Painting titled "Brother and Sister" by Magda Nachman
Magda Nachman, a Russian painter in exile in Bombay, considered herself an Indian artist and gave lessons to the young Ara.  Indira Chowdhury shows that Nachman rebuilt her portfolio to focus exclusively on Indian subjects and regularly contributed to the Bombay Art Society, winning an important prize for her painting, Red Shawl in 1940.  Hilde Holger, a great expressionist dancer, had a quintessentially cosmopolitan studio while she lived in Bombay.  They were both very much part of the vibrant art scene of Bombay.

Carmel Berkson, an American Jewish artist scholar, was awarded the Padma Shri (2010).  Her books and photographs dealing with Hindu sculpture are considered classics. Anish Kapur, also a Padma Shri awardee (2012), whose mother was a Bagdadi Jew, was raised in India and spent his teenage years in Israel.
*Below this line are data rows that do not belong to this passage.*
Computed values

Compound, Space group, System, measured, Method, Remark, Result
SrLaCu2As2, No. 164, -, -, r²SCAN, -, mass per unit volume 6.361 g/cm³; mean NN distance 2.682 Å; length of lattice vector a 4.190 Å; c-axis lattice parameter 8.643 Å; average Cu-site bond length (3 nearest neighbors) 2.423 Å
CBrN, No. 59, -, -, PET-OMat-S+D3(BJ) (machine-learned potential), -, lowest Γ-point phonon frequency excluding acoustic modes (imaginary reported as negative) 45.27 cm^-1
BeO, P42/mnm, at 10 GPa, "BeO (bromellite, P63mc) at ambient pressure: highest zone-centre phonon 1097 cm⁻¹ (Raman)", r²SCAN, without LO-TO splitting, ω_max(Γ) 1022 cm^-1
BeZn4SSe4, R3m, -, -, MACE-MPA-0 (machine-learned potential), -, V/N 21.8 Å^3/atom
hexagonal MoP, -, sheared by +1.2% between the [11-20] and [0001] axes, "unstrained MoP (P-6m2): band gap 0 eV (a metal, no gap)", GW (G0W0@PBEsol), -, theoretical E_gap 0.00 eV
Li2NaInCl6, No. 146, -0.8% isotropic strain within the (10-10) plane, -, r²SCAN, without LO-TO splitting, ω_max(Γ) 287 cm^-1
ScAgCd2, No. 225, -0.8% isotropic strain within the (111) plane, -, r²SCAN, -, lowest Γ-point phonon frequency excluding acoustic modes (imaginary reported as negative) 103.2 cm^-1
Al5P4As, No. 119, -, -, GFN1-xTB (tight binding), -, elastic constant C44 47.23 GPa; Poisson's ratio (Voigt–Reuss–Hill average) 0.277; Vickers hardness (empirical model) 5.460 GPa; polycrystalline longitudinal sound velocity 6.745 km s⁻¹; polycrystalline shear wave velocity 3.743 km s⁻¹; Debye temperature Θ_D from the average sound velocity 446.6 K
Sc4PdNi2Cu, No. 166, -, -, GAM, -, V/N 17.5 Å^3/atom
ScAgAu, No. 107, -, -, GGA-PBEsol, -, lowest Γ-point phonon frequency excluding acoustic modes (imaginary reported as negative) 114.8 cm^-1
SrAl2Te4, No. 97, -1.5% isotropic strain within the (001) plane, -, GGA-PBEsol, -, V/N 31.3 Å^3/atom
InAl3N2As2, No. 8, fixed GaAl3N2As2 cell, -, r²SCAN, -, mean NN distance 2.096 Å
MgSnO3, No. 11, -, -, GGA-PBEsol, doubtful: it includes the strain energy of another functional's geometry, enthalpy of formation -1.78 eV atom⁻¹
TiCo3Ga4, No. 123, -, -, GGA-PBEsol, -, N(E) within ~0.2 eV of E_F 0.505 states/eV per atom; Hill-averaged shear modulus G_H 84.65 GPa; Young's modulus E in the Hill approximation 218.6 GPa; elastic constant C11 264.9 GPa; elastic constant C12 119.2 GPa; elastic constant C13 146.3 GPa
RuCoAl, Cmcm, -, -, HSE, without LO-TO splitting, ω_max(Γ) 397 cm^-1
InAlN2, P3m1, +1.6% uniaxial strain along [1-100], "Al0.5In0.5N (alloy, wurtzite, P63mc): optical gap 2.56 eV (film, sputtered on sapphire, degenerate n-type 10^20-10^21 cm-3, Burstein-Moss shifted)", DD-r2SCANH, -, theoretical minimum direct band gap 2.363 eV
Sc2VPO8, I-4m2, -, "ScV0.5P0.5O4 (alloy, I41/amd): band gap 3.46 eV (295 K, diffuse reflectance)", DD-RSH-CAM, -, theoretical E_gap 5.90 eV
ZnZrO3, No. 148, fixed ZnTiO3 cell, -, GGA-PBEsol, -, "lowest Γ-point phonon frequency excluding acoustic modes (imaginary reported as negative) 158.4 cm^-1; one-third of the trace of the high-frequency dielectric tensor 5.077; n_avg (long-wavelength limit, mean over directions) 2.253; n_e − n_o -0.127"
Na3LuBr6, No. 146, -, -, r2SCAN+SOC, -, theoretical E_gap 5.10 eV
Cs6B2SO5, Pm, -, -, r²SCAN, -, mass per unit volume 3.314 g/cm³; mean NN distance 2.099 Å; length of lattice vector a 10.58 Å; b 4.458 Å; c-axis lattice parameter 10.76 Å; conventional unit-cell parameter β 113.2 °
NbRh3Al2, No. 123, -, -, HSE, -, elastic constant C33 388.0 GPa; elastic constant C44 132.3 GPa; Poisson's ratio (Voigt–Reuss–Hill average) 0.278; polycrystalline longitudinal sound velocity 6.562 km s⁻¹; polycrystalline shear wave velocity 3.641 km s⁻¹; Debye temperature Θ_D from the average sound velocity 502.9 K
HfGeO4, Cmmm, "+3% biaxial strain in the (001) plane, other dimensions held", -, WC, -, theoretical E_gap 1.38 eV
MoW5Co2, P-4m2, -, -, EAM (force field), -, V/N 15.6 Å^3/atom
TiRe3S5Te3, No. 156, -, -, GAM, -, N(E) within ~0.4 eV of E_F 0.832 states/eV per atom
anti-NiAs-type NbN, -, under uniaxial strain of +0.75% in the [1-100] direction, -, HISS, without LO-TO splitting, ω_max(Γ) 720 cm^-1
Hf2VC2, No. 166, -, -, PET-OMat-S (machine-learned potential), -, B_0 179 GPa
D019 YMg3, -, -, -, r²SCAN, -, N(E) within ~0.2 eV of E_F 0.755 states/eV per atom; Hill-averaged shear modulus G_H 21.26 GPa; Young's modulus E in the Hill approximation 54.79 GPa; elastic constant C11 69.87 GPa; elastic constant C12 38.62 GPa; elastic constant C13 20.15 GPa
BaCuSi, No. 187, -, -, r²SCAN, -, V/N 25.1 Å^3/atom
CoPS, No. 198, -, -, PBEsol+U, -, total (electronic + ionic) dielectric constant 20.7
Mg2YSbO6, No. 148, fixed Mg2BiSbO6 cell, -, r2SCAN+D3(BJ), -, total (electronic + ionic) dielectric constant 12.2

The art of Rebecca Yehezekiel and Siona Benjamin, Bene Israeli artists, draws inspiration from their Indian heritage while living transnational lives.  Benjamin’s art incorporates elements of Mughal, Rajput and contemporary schools of miniature painting and the volume has many wonderful images of her incandescent art works.  

The last chapters of the book inexplicably look beyond the Indian National Art Project, referencing Jewish artists such as Martha Isaacs, Mirra Alfassa (the Mother) and Anna Molka Ahmed; architects such as Joshua Benjamin, Louis Kahn and Moshe Safdie; and patrons of the art such as Jean Baptiste Ventura who have been treated more fully in Robbins and Tokayer’s Western Jews in India.

The Rothensteins and Tagores
Although the concluding chapter attempts a summary, the book as a whole lacks a strong analytical framework.  The main point it makes is that “…Jewish foreigners … were not controlled by doctrinaire, mystical, exotic, hostile or nationalist limitations to their approaches…They did not insist on an unchanging, consistent, uniform vision of ‘India’ as part of the ‘Orient,’ which was only ‘an idea that has a history and a tradition of thought, imagery, and vocabulary that has given it reality in and for the West’.”  It successfully demonstrates that outside impulses and influences enriched Indian art and artists who transform those influences to create new art forms.

It is intriguing to note that aside from Yehezekiel and Benjamin, who drew inspiration from their Jewish cultural roots, none of the others represented drew on their Jewish heritage, and many did not even acknowledge their Jewish identity.  The book raises but does not seek to answer interesting questions regarding why Western Jews were drawn to the effort to connect India to its pre-colonial traditions.